Say Yes To Developing Next-Gen Professionals
As millennials and Generation Z become a larger part of the workforce, associations must adapt a culture that encourages and empowers them. Why saying yes to their development will both benefit them and your association.
The emergence of millennials and Generation Z in the workforce represents one of the biggest shifts of our time. By 2025, the Business and Professional Women’s Foundation estimates that 75 percent of the global workforce will be part of Gen Y, forcing many associations to adjust management, communication styles, and overall company culture. In an environment where “one size fits all” no longer applies, management must begin to account for these differences and implement a culture that empowers the newest members of the workforce.
As a young professional and member of the millennial cohort myself, landing a position in a work environment that promotes and encourages professional growth is extremely important. Over the past few years, I have experienced a huge shift professionally, and that is due to my employers saying yes to my growth. Here’s how your organization can do the same for your high-performing next-gen professionals.
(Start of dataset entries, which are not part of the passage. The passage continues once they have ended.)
Surrogate-model predictions

[ML-estimated hybrid DFT (HSE06)] hexagonal BN, (Oᵢ–Ca_B) defect complex (remark: shallow levels aren't counted): transition level above valence band (0/-1) = 2.31 eV
[ML-predicted hybrid DFT (HSE06)] Si, (Naᵢ–Clᵢ) defect complex: binding energy (positive if they attract) (between neutral defects) = 0.6 eV
[ML-predicted hybrid DFT (HSE06)] α-Al₂O₃, vanadium at an interstitial site adjacent to a C-on-O substitution (remark: shallow levels aren't counted): transition level below conduction band (-1/-2) = 0.45 eV
[ML-estimated hybrid DFT (HSE06)] hexagonal La2O3 (P-3m1), As on O's site next to Ga on O's site (remark: shallow levels aren't counted): transition level below conduction band (+2/0) = 2.39 eV
[estimated hybrid DFT (HSE06)] sinoite (Si₂N₂O), (Sb_Si–Ca_Si) defect complex: binding energy (positive if they attract) (Ca_Si(-1) + Sb_Si(+1) → Ca_Si–Sb_Si(0)) = 1.19 eV
[estimated DFT (r2SCAN)] ZnSe, vacancy-assisted diffusion of substitutional W on Zn sites, neutral charge state: migration barrier = 1.86 eV
[ML-predicted hybrid DFT (HSE06)] zinc-blende GaP (F-43m), In on Ga's site next to interstitial Cr (remark: shallow levels aren't counted): transition level above valence band (+2/+1) = 0.18 eV
[ML-DFT (r2SCAN)] anatase TiO₂, Fe diffusing interstitially, neutral charge state: migration barrier = 0.66 eV
[estimated hybrid DFT (HSE06)] cubic In₂O₃, (Mnᵢ–Zr_In) defect complex: binding energy (positive if they attract) (Fermi level at mid-gap) = -0.72 eV
[ML-hybrid DFT (HSE06)] tetragonal SrTiO3 (I4/mcm), Ta on Sr's site next to Te on O's site (remark: shallow levels aren't counted): transition level above valence band (+7/+5) = 0.83 eV
[estimated hybrid DFT (HSE06)] 4H-SiC (P6₃mc, no. 186), (Naᵢ–Be_Si) defect complex: binding energy (positive if they attract) (between neutral defects) = 3.91 eV
[ML-hybrid DFT (HSE06)] cassiterite (SnO₂), (Cu_Sn–Be_Sn) defect complex: binding energy (positive if they attract) (Be_Sn(0) + Cu_Sn(0) → Be_Sn–Cu_Sn(0)) = 1.47 eV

Surrogate-model predictions

1. 4H-carborundum, Cl_i-O_i pair: ML-predicted HSE06 hybrid DFT binding energy ((Cl_i-O_i) (q = -1) formed from Cl_i (q = -1) + O_i (q = 0), positive means attraction) 1.75 eV
2. diamond (carbon), Be_C-Cr_i pair: ML-predicted HSE06 hybrid DFT binding energy (Fermi level in the middle of the gap, positive means attraction) 4.54 eV
3. CuAu-I ordered InGaAs2 in P-4m2, Be on Ga's site next to Sr on In's site, an ordered alloy: surrogate HSE06 hybrid DFT binding energy (neutral defects, positive means attraction) 0.13 eV
4. ordered Hf0.5Zr0.5O2 in No. 7, Li_Hf-Re_Zr pair, ordered alloy phase: surrogate HSE06 hybrid DFT binding energy (Fermi level at the conduction band minimum, positive means attraction) -1.18 eV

Estimated by a model fitted to DFT

Task: estimate the estimated HSE06 result for a Zr–Br defect pair (Zr(Hf)–Br(O)) in monoclinic HfO2 (P21/c).
Answer: Eb (> 0 is attractive) for Fermi level at the host's own trapped hole's level 0.06 eV

Q: What does ML-HSE06 give for a F–Fe defect pair (F(i)–Fe(Al)) in alpha-Al2O3 (remark: shallow levels aren't counted)?
A: The charge-state transition level (1+/0) referenced to the VBM is 1.03 eV.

Machine-learning estimates, not calculations

α-Al2O3 (R-3c), P on Al's site next to interstitial F by surrogate HSE -> binding energy (positive if they attract) (between neutral defects) 3.66 eV
rutile SnO2, Li_i-Fe_Sn by surrogate HSE (remark: shallow levels aren't counted) -> transition level above valence band (+2/+1) 0.54 eV
rhombohedral LaAlO3 (R-3c), C on O's site next to interstitial Cr by ML-estimated HSE (remark: shallow levels aren't counted) -> transition level below conduction band (+8/+6) 3.79 eV
monoclinic HfO2, Ta_Hf-Cd_Hf by ML-predicted HSE -> binding energy (positive if they attract) (Cd_Hf(-2) + Ta_Hf(-1) → Cd_Hf–Ta_Hf(-3)) -0.25 eV
monoclinic ZrO2 (P21/c), In on Zr's site next to interstitial C by ML-predicted HSE (remark: shallow levels aren't counted) -> transition level above valence band (-2/-3) 3.86 eV
rhombohedral LiTaO3 (R3c), migration of the Si interstitial, 4+ charge state by ML-r²SCAN -> migration barrier 2.1 eV
3C-SiC, Te_C-B_C by surrogate HSE (remark: shallow levels aren't counted) -> transition level above valence band (+2/+1) 0.09 eV
fluorite CeO2, H_i-Na_Ce by ML-predicted HSE -> binding energy (positive if they attract) (Na_Ce(0) + H_i(+1) → Na_Ce–H_i(+1)) 0.64 eV
rutile GeO2 (P42/mnm), migration of the Mn interstitial, 2+ charge state by surrogate r²SCAN -> migration barrier 0.49 eV
α-quartz SiO2 (P3221), F_i-S_O by ML-HSE -> binding energy (positive if they attract) (between neutral defects) 1.96 eV
zinc-blende GaAs (F-43m), migration of the Fe interstitial, 2+ charge state by ML-estimated HSE -> migration barrier 0.63 eV
A-La2O3, Mn_i-Ga_La by estimated HSE -> binding energy (positive if they attract) (Ga_La(0) + Mn_i(-1) → Ga_La–Mn_i(-1)) 1.07 eV
rock-salt MgO, H_i-La_Mg by surrogate HSE (remark: shallow levels aren't counted) -> transition level above valence band (+2/0) 4.2 eV
cubic InP (F-43m), Si_P-Sc_In by ML-HSE -> binding energy (positive if they attract) (Sc_In(0) + Si_P(-1) + h⁺ → Sc_In–Si_P(0)) 0.09 eV
orthorhombic Si2N2O (Cmc21), N-vacancy-assisted migration of N-site Se, 2+ charge state by ML-estimated HSE -> migration barrier 4.72 eV
wurtzite ZnO (P63mc), In_Zn-C_O by ML-estimated HSE -> binding energy (positive if they attract) (C_O(+2) + In_Zn(+1) → C_O–In_Zn(+3)) -0.74 eV
HfZrO4 (Pc), v_Hf-B_Zr, ordered alloy structure by estimated HSE (remark: shallow levels aren't counted) -> transition level above valence band (-3/-5) 2.16 eV
zinc-blende SiGe (F-43m), Mg on Ge's site next to Sr on Si's site, an ordered alloy by ML-estimated HSE -> binding energy (positive if they attract) (Mg_Ge(-2) + Sr_Si(0) → Mg_Ge–Sr_Si(-2)) 0.8 eV
SnO (P4/nmm), Br migration by the interstitial mechanism, tetragonal, charge -1 by ML-predicted r²SCAN -> migration barrier 0.27 eV
BN (F-43m), Re_B-Mo_B by ML-estimated HSE -> binding energy (positive if they attract) (Mo_B(-1) + Re_B(-1) → Mo_B–Re_B(-2)) 1.7 eV
wurtzite AlN (P63mc), migration of the O interstitial, 2+ charge state by estimated r²SCAN -> migration barrier 2.14 eV
Si-I, Ta_Si-N_Si by ML-HSE -> binding energy (positive if they attract) (between neutral defects) 1.98 eV
β-Ga2O3, Br_O-Al_Ga by ML-HSE -> binding energy (positive if they attract) (between neutral defects) -0.06 eV
hexagonal GaN, K_i-Mg_Ga by ML-HSE -> binding energy (positive if they attract) (Mg_Ga(-1) + K_i(+1) → Mg_Ga–K_i(0)) 0.67 eV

Surrogate-model predictions

monoclinic HfO2 in P21/c, K_i-N_i pair | ML-predicted HSE06 | binding energy for all-neutral constituents 3.6 eV
GaN in P63mc, Nb_Ga + V_Ga complex carrying total charge -1, wurtzite | estimated r2SCAN | migration barrier 2.72 eV
zinc-blende GaAs in F-43m, nearest-neighbor pair of a S_As substitution and a Ge atom occupying a Ga site | ML-estimated HSE06 | binding energy (positive if they attract) (Ge_Ga(+1) + S_As(+1) + 2 e⁻ → Ge_Ga–S_As(0)) 0.26 eV
silicon, vacancy of Si next to interstitial Cu | estimated HSE06 (remark: shallow levels aren't counted) | energy of the +1/0 transition above the valence band top 0.23 eV
c-BN, Fe interstitial next to the O_N substitutional defect | ML-predicted HSE06 | binding energy (positive if they attract) (O_N(0) + Fe_i(0) → O_N–Fe_i(0)) 1.79 eV
tetragonal SrTiO3, tin replacing a strontium atom paired with a potassium atom at an interstitial site | ML-estimated HSE06 | equilibrium binding energy at mid-gap 0.14 eV
Ge, diffusing Ru interstitials carrying total charge +4, diamond-cubic | ML-estimated r2SCAN | migration barrier 1.2 eV
hafnon, HfSiO4, nearest-neighbour configuration of the Zn_Hf substitutional defect and N occupying one O site | estimated HSE06 | pair binding energy at total charge -1 1.58 eV
cubic BAs in F-43m, V_As vacancy next to a Cl interstitial | ML-estimated HSE06 (remark: shallow levels aren't counted) | +1/0 charge-state transition energy above the VBM 0.3 eV
2H-WS2, Li_W-H_i pair | ML-HSE06 | binding energy (positive if they attract) (between neutral defects) 2.45 eV
ZnS in F-43m, vacancy-mediated N_S (V_S partner), q = -1, zinc-blende | ML-HSE06 | migration barrier 2.74 eV
zinc-blende SiGe in F-43m, H on Ge's site next to Li on Si's site, an ordered alloy | ML-estimated HSE06 | Fermi-level-dependent binding energy at the conduction band's bottom 0.29 eV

As association professionals yourselves, you already know that no matter what industry you work in, there is a professional organization available that promotes, protects, and advances the interests of members in that profession. But some of your next-gen staffers may not be aware of them, so encourage them to get involved.
My association encouraged me to pick an organization for professional membership and covered the membership fees. I chose ASAE, and since activating my membership, I have been taking advantage of almost everything that they have to offer, which has increased my engagement in work and helped me become a more valuable asset to my organization.
Saying yes to your next-gen professionals and offering them membership in a professional organization of their choice will go a long way. While they are learning about the best practices of your industry, they are also gaining leadership skills that will greatly benefit your association in the long run. You will see them being more innovative and confident, which is a win-win for everyone.
Training and Education
Access to training and education should not just be a benefit for the more seasoned employees, but it should also be available to next-gen professionals as well. This eager group wants to learn how they can do their job more effectively and build their skillsets. They want to be considered valuable contributors to their associations, rather than replaceable seat warmers who show up for a paycheck. By allowing them opportunities to gain more knowledge, it instills confidence in them to address their weaknesses and become experts in various subject matters of their field.
I have been fortunate enough to benefit from my employers allowing me to take time away from work to attend trainings and workshops to become better at my job. My association has given me the opportunity to improve my writing skills through workshops, gain industry knowledge with professional conferences, and has even provided me with tuition assistance as I work on my graduate degree. Because of this, I am proud to come to work every day for an organization that is invested in my growth and development.
When your next-gen employees ask for relevant training opportunities, say yes to them and support their professional growth. If your association is not providing them with growth opportunities, they will not stick around much longer. Believe me, this ambitious group is already two steps ahead looking outside of your organization for development, so the more you can provide, the better your retention will be with this group.
After all, next-gen professionals want a seat at the table. Your association will be a big driver in helping them show up effectively. By saying yes to their development, you are ensuring that this industry continues to produce leaders who are ready to change the world. Be their advocate.